Bekele's own heart has been broken. He has spent more time in the past two months travelling to Techale's grave, 150 miles from his home in Addis, than he has in training. His triumph in the scorching French sunshine yesterday has to rank as the greatest of a distance-running career in which the peerless 22-year-old has captured world and Olympic 10,000m titles and run the fastest 5,000m and 10,000m races in history.

Setting out with intent etched upon his face and forcing the early pace, Bekele looked to be beaten when Saif Saheed Shaheen stole a march of 30 metres on him going into the second of two laps of the sun-baked racecourse on the outskirts of St Etienne.

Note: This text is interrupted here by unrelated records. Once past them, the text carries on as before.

| up | 393 | 2.08 | 0.00 | 5.5 | Pb92 37%, F72 10%, F12 10% |
| down | 383 | 0.08 | 1.00 | 6.4 | Pt88 27%, Pt91 25%, F61 9% |
| down | 384 | 0.34 | 0.00 | 8.7 | Pb100 27%, F18 12%, F52 11% |
| down | 385 | 1.96 | 0.00 | 4.8 | Pb92 40%, F12 12%, F72 11% |

The orbital that holds the hole, or part of it, spans 8.7 atoms and lies near the valence band's edge, so the hole has gone to the band. From this start the defect doesn't localise that carrier, so this isn't counted as a charge state of its own. The carrier is taken as free, which leaves out any weaker binding.

##### Charge 0

VASP printed this energy after each step of the relaxation, in eV, and then these last iterations.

From deep down, though, he summoned the energy to close the gap. It could well prove to be the defining moment of his running career.

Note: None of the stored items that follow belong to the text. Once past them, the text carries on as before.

F5 moved by 0.01500 0.00001 0.00002
Rb1 -0.00030 -0.00053 -0.00027
Rb2 0.00073 -0.00035 0.00051
Rb3 0.00035 -0.00029 -0.00105
Rb4 0.00015 0.00017 -0.00075
Rb5 0.00320 0.00393 -0.00240
Rb6 0.00082 0.00089 0.00010
Cs1 -0.00042 -0.00008 0.00079
Cs2 0.00769 0.00397 -0.00476
Cs3 -0.00253 0.00194 -0.00155
Cs4 0.00029 -0.00015 -0.00022
Cs5 0.00280 -0.00204 -0.00381
Cl1 0.00053 -0.00003 0.00031
Cl2 0.00110 0.00005 -0.00088
Cl3 0.00030 -0.00122 -0.00011
Cl4 0.00020 -0.00007 0.00120
Cl5 0.00047 -0.00059 0.00177
Cl6 0.00055 0.00113 -0.00009
Cl7 0.00008 -0.00102 -0.00074
Cl8 0.00113 0.00202 0.00141
Cl9 -0.00181 -0.00167 0.00064
Cl10 0.00013 -0.00061 0.00061
Cl11 -0.00158 -0.00002 0.00050
Cl12 0.00064 -0.00106 0.00059
Cl13 0.00209 0.00013 0.00109
Cl14 -0.00008 0.00013 -0.00036
Cl15 -0.00076 -0.00052 -0.00136
Cl16 -0.00150 0.00328 0.00195
Cl17 0.00109 0.00182 0.00034
Cl18 -0.00172 0.00059 0.00002
Au1 -0.00057 -0.00048 0.00071
Au2 0.00066 0.00000 -0.00049
Au3 0.00058 0.00034 0.00051
Au4 -0.00014 -0.00034 -0.00049
Au5 0.00028 0.00107 -0.00039
Au6 -0.00015 0.00016 0.00075
F1 0.00234 0.00066 -0.00090
F2 0.00106 -0.00102 -0.00016
F3 -0.00081 -0.00085 0.00080
F4 0.00132 0.00109 0.00007
F5 -0.02317 -0.00522 0.00519
F6 0.00000 0.00094 -0.00026
F7 -0.00047 -0.00009 -0.00004
F8 0.00352 -0.00122 -0.00003
F9 0.00026 -0.00121 0.00047
Tl1 0.00024 -0.00154 -0.00242
Tl2 -0.00093 0.00058 -0.00114
Tl3 -0.00212 -0.00238 -0.00008
Tl4 -0.00027 0.00082 -0.00136
Tl5 -0.00176 0.00120 0.00134
K1 -0.00014 -0.00091 -0.00056
K2 0.00894 -0.00126 0.00394
K3 -0.00058 -0.00080 -0.00013
K4 -0.00108 0.00027 0.00051
K5 -0.00062 0.00041 0.00067

F5 moved by -0.01500 -0.00001 -0.00002
Rb1 -0.00156 -0.00023 0.00002
Rb2 0.00198 0.00013 0.00018
Rb3 0.00091 0.00007 0.00041
Rb4 0.00029 -0.00016 0.00030
Rb5 -0.00230 -0.00124 -0.00181
Rb6 0.00045 0.00022 -0.00117
Cs1 -0.00020 -0.00008 0.00061
Cs2 -0.00798 -0.00577 0.00555
Cs3 0.00377 -0.00091 0.00237
Cs4 0.00112 -0.00002 -0.00045
Cs5 -0.00312 0.00094 0.00274
Cl1 0.00025 0.00144 0.00097
Cl2 -0.00031 0.00038 0.00046
Cl3 -0.00133 -0.00026 -0.00029
Cl4 0.00014 0.00004 0.00074
Cl5 0.00037 -0.00082 0.00147
Cl6 0.00083 0.00037 0.00008
Cl7 0.00006 0.00104 -0.00009
Cl8 -0.00103 -0.00242 -0.00170
Cl9 -0.00025 -0.00040 -0.00051
Cl10 0.00013 -0.00066 0.00022
Cl11 0.00110 0.00042 -0.00080
Cl12 0.00106 -0.00096 0.00039
Cl13 -0.00142 0.00066 -0.00063
Cl14 -0.00019 0.00018 0.00045
Cl15 -0.00077 -0.00071 -0.00131
Cl16 -0.00088 0.00258 0.00368
Cl17 -0.00399 -0.00170 -0.00175
Cl18 -0.00082 0.00078 -0.00077
Au1 -0.00031 -0.00005 0.00048
Au2 0.00078 -0.00001 0.00036
Au3 0.00001 -0.00022 0.00045
Au4 -0.00030 -0.00035 -0.00043
Au5 0.00045 0.00127 -0.00030
Au6 -0.00149 0.00000 0.00013
F1 -0.00300 0.00047 0.00067
F2 0.00041 -0.00208 0.00232
F3 0.00052 -0.00136 0.00004
F4 -0.00148 0.00002 -0.00029
F5 0.02381 0.00543 -0.00533
F6 -0.00016 0.00060 -0.00026
F7 -0.00121 -0.00018 0.00027
F8 -0.00274 0.00246 0.00254
F9 -0.00075 -0.00090 0.00021
Tl1 -0.00009 -0.00051 -0.00449
Tl2 -0.00129 0.00098 -0.00126
Tl3 0.00291 -0.00130 -0.00006
Tl4 0.00076 0.00087 -0.00136
Tl5 0.00209 0.00043 0.00059
K1 -0.00029 0.00008 0.00115
K2 -0.00909 0.00268 -0.00297
K3 0.00038 -0.00206 -0.00027
K4 0.00313 0.00091 -0.00158
K5 0.00067 -0.00008 0.00001

F5 moved by -0.00004 0.01500 0.00002
Rb1 -0.00089 -0.00177 -0.00027
Rb2 0.00131 -0.00041 0.00024
Rb3 0.00043 0.00006 -0.00083
Rb4 0.00037 -0.00003 0.00019
Rb5 0.00265 0.02389 -0.00330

With Shaheen a fading force, Bekele surged onwards to victory. He crossed the finish line, to thunderous applause, in 11min 33sec, five seconds clear of the Kenyan Abraham Chebii.

It was not quite Bekele at his relentless, smooth-striding best, but it was Bekele with a significant spring back in his step. After finishing behind Alastair Cragg in Boston and behind Markos Geneti in Birmingham, it was Bekele back in winning form, too - extending the run of cross-country victories he has enjoyed since December 2001 to a 20th race. It also put him on course for a fourth successive world cross-country double, with the 12km long-course race this afternoon.

"It is greater than my Olympic victory," Bekele reflected later, having regained his composure. "It is more significant because of what has happened. Joy comes frequently in life, but grief of this level is something you encounter only rarely. I have grief in my heart and I have joy.

"It has been very, very difficult for me because this is my first major competition since the death of my friend. To come out of it as a champion is a very special feeling. I thank God and all of those who have given me support, all of those who have shared my grief and encouraged me to come back as a runner."

As he spoke, Bekele already had another gold medal in his dazzling world cross-country collection, Ethiopia having prevailed in the team race. The British squad finished 15th, led home, in 53rd place, by John Mayock, a silver-medal hero at the European Indoor Championships in Madrid a fortnight ago.

In the women's 8km long-course race, Tirunesh Dibaba was in even more imperious form than Bekele. Into sprinting mode long before the finishing straight, she finished with a three-second margin over her fellow Ethiopian Werknesh Kidane. Already the 5,000m world champion on the track, the 19-year-old was following in the footsteps of her cousin, Deratu Tulu, a three-time winner of the long-course prize.

The British women's team lined up with hopes of matching the bronze medals they won in Brussels a year ago, but in temperatures of 26 degrees their challenge slowly wilted. Kathy Butler failed to make it to the finish line, dropping out with heat exhaustion. Only Mara Yamauchi made it into the top 30. A former Foreign Office diplomat in Tokyo, she came in 27th. The team had to settle for sixth place, with Natalie Harvey 32nd, Hayley Yelling 33rd and Liz Yelling 37th.

The British run of the day came from the 15-year-old Emily Pidgeon in the 6.1km junior women's event. In a race won by another Ethiopian, the 19-year-old Gelete Burka, the Cheltenham schoolgirl took 20th place. In terms of launching her international career, the fledgling Pidgeon was off to a flier.